A class with Mr. Jeff Welker was a rite of passage at Roxana High School. From junior high, every high school student told my classmates and me that to really experience high school, we had to spend time in his classroom. I spent two years in room 202, and these words held true.
Mr. Welker was a particularly wonderful brand of teacher — his classroom was more like a history museum full of artifacts and remnants from the moments about which he would later teach us. These often came to good use; he would often be seen teaching in old military helmets, or using empty bombshells on desks to wake sleeping students. All of these things came as simple accessories, though, once he opened his mouth to teach. Mr. Welker taught with an unabridged passion about each and every topic he brought to class. He taught us more than the facts of history — he taught us the questions brought to light by its events. I never doubted for a moment that Mr. Welker loved history, because he approached it with his whole heart.
I also never doubted that he loved his students. Through my two years, I saw many students walk through Mr. Welker’s doors, and he had great advice to give all of them. Former students, too, came through his classroom doors with huge smiles waiting to see a man they regarded with an intense respect and almost father-like candor. He never let us leave the classroom, either, without using a moment in history (or, in my case, a cellphone mishap) to teach us lessons that we would never forget.
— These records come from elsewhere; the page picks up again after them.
[SevenNet-0 (machine-learned potential)] triclinic Ge1 O8 Si1 Sn2 in P1: K_0 = 22 GPa
[PBEsol] tetragonal In1 N2 Sc1 in P4/mmm: K_0 = 196 GPa
[PET-OMat-S (machine-learned potential)] trigonal LiNbO₃: K_0 = 106 GPa [experiment: bulk modulus 112 GPa]
[SevenNet-l3i5 (machine-learned potential)] rhombohedral Ag1 Bi2 Li1 O6 in R3: K_0 = 65 GPa
[PBEsol+D3] hexagonal Br1 Cl2 Na3 in P-6m2: K_0 = 25 GPa
[Stillinger-Weber (force field)] rhombohedral Hg1 S1 Se1 Zn1 in R3m: K_0 = 71 GPa
[MACE-MPA-0 (machine-learned potential)] cubic Co1 Cu1 Fe4 O8 in F-43m: K_0 = 161 GPa
[PET-OMat-S (machine-learned potential)] monoclinic As2 Ga5 N2 P1 in Cm: K_0 = 89 GPa
[MACE-MPA-0 (machine-learned potential)] orthorhombic C4 Ge1 Si5 in Imm2: K_0 = 178 GPa
[SevenNet-0+D3(BJ) (machine-learned potential)] W3S4Se2 in Cm: K_0 = 70 GPa
[PBE] Li2TaNbO6 in Amm2: K_0 = 69 GPa
[PET-OMAD-S (machine-learned potential)] orthorhombic Hf1 Si2 Zr1 in Pmn2₁: K_0 = 140 GPa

My view, though, is wholly incomplete — especially without knowing his impact on so many other students. Quite a few of his students over the years have chosen careers in teaching after having one of his classes. A 2009 graduate, Emily Bowermaster, credits him for a huge part of her career choice.
“After hearing Welker lecture, I immediately knew I wanted to be a history teacher. He was the type of teacher, and person, that put his soul in whatever he said or did,” she says. “He knew his facts and had an intense, contagious passion about history. One class period was all you needed to be hooked on his lectures.”
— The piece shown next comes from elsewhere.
First-principles data

Task: estimate the a mean-field microkinetic model on RPBE//rev-vdW-DF2 (worse than guessing on published processes) result for thermal ALD of Ru on Ru(0001) from Ru(EtCp)2, then chd (doses: 10 Pa for 2 s then 100 Pa for 10 s, with 5 s purges, chd: 1,3-cyclohexadiene) (remark: this model missed its lab check; the model has no sink for the precursor's carbon, so any that stays limits growth; no growth of Ru, with solid C favoured; that may be false, as this functional puts deposition too far uphill).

Emily has since graduated with a teaching degree and is teaching today.
Chris Skinner, a graduate of the class of 1983, has been teaching for 28 years after being inspired by Mr. Welker.
“He was one of my biggest role models — a great inspiration,” he says.
He remembers Mr. Welker as both a coach and a teacher, and remarks on Mr. Welker’s investment in his students. “He not only cared about you as a student, but as a person.”
Chris says he remembers Mr. Welker showing up to his college football games. One of his best memories was of various “pep talks” given by Mr. Welker, encouraging students to stay positive and keep enduring.
“That’s always stuck with me,” Chris says. “I had the utmost respect for Coach Welker.”
My heart broke when I opened Facebook and learned of the passing of one of the most influential teachers at Roxana High School. The moment that followed, however, created a whole new admiration for Mr. Welker. I learned how many lives he touched, how many pep talks he gave that stuck with students well into their adult years, how many teachers both present and future whose careers he inspired. His life lessons, his history lessons, and so many of the impressions he made on so many people will last far into the future.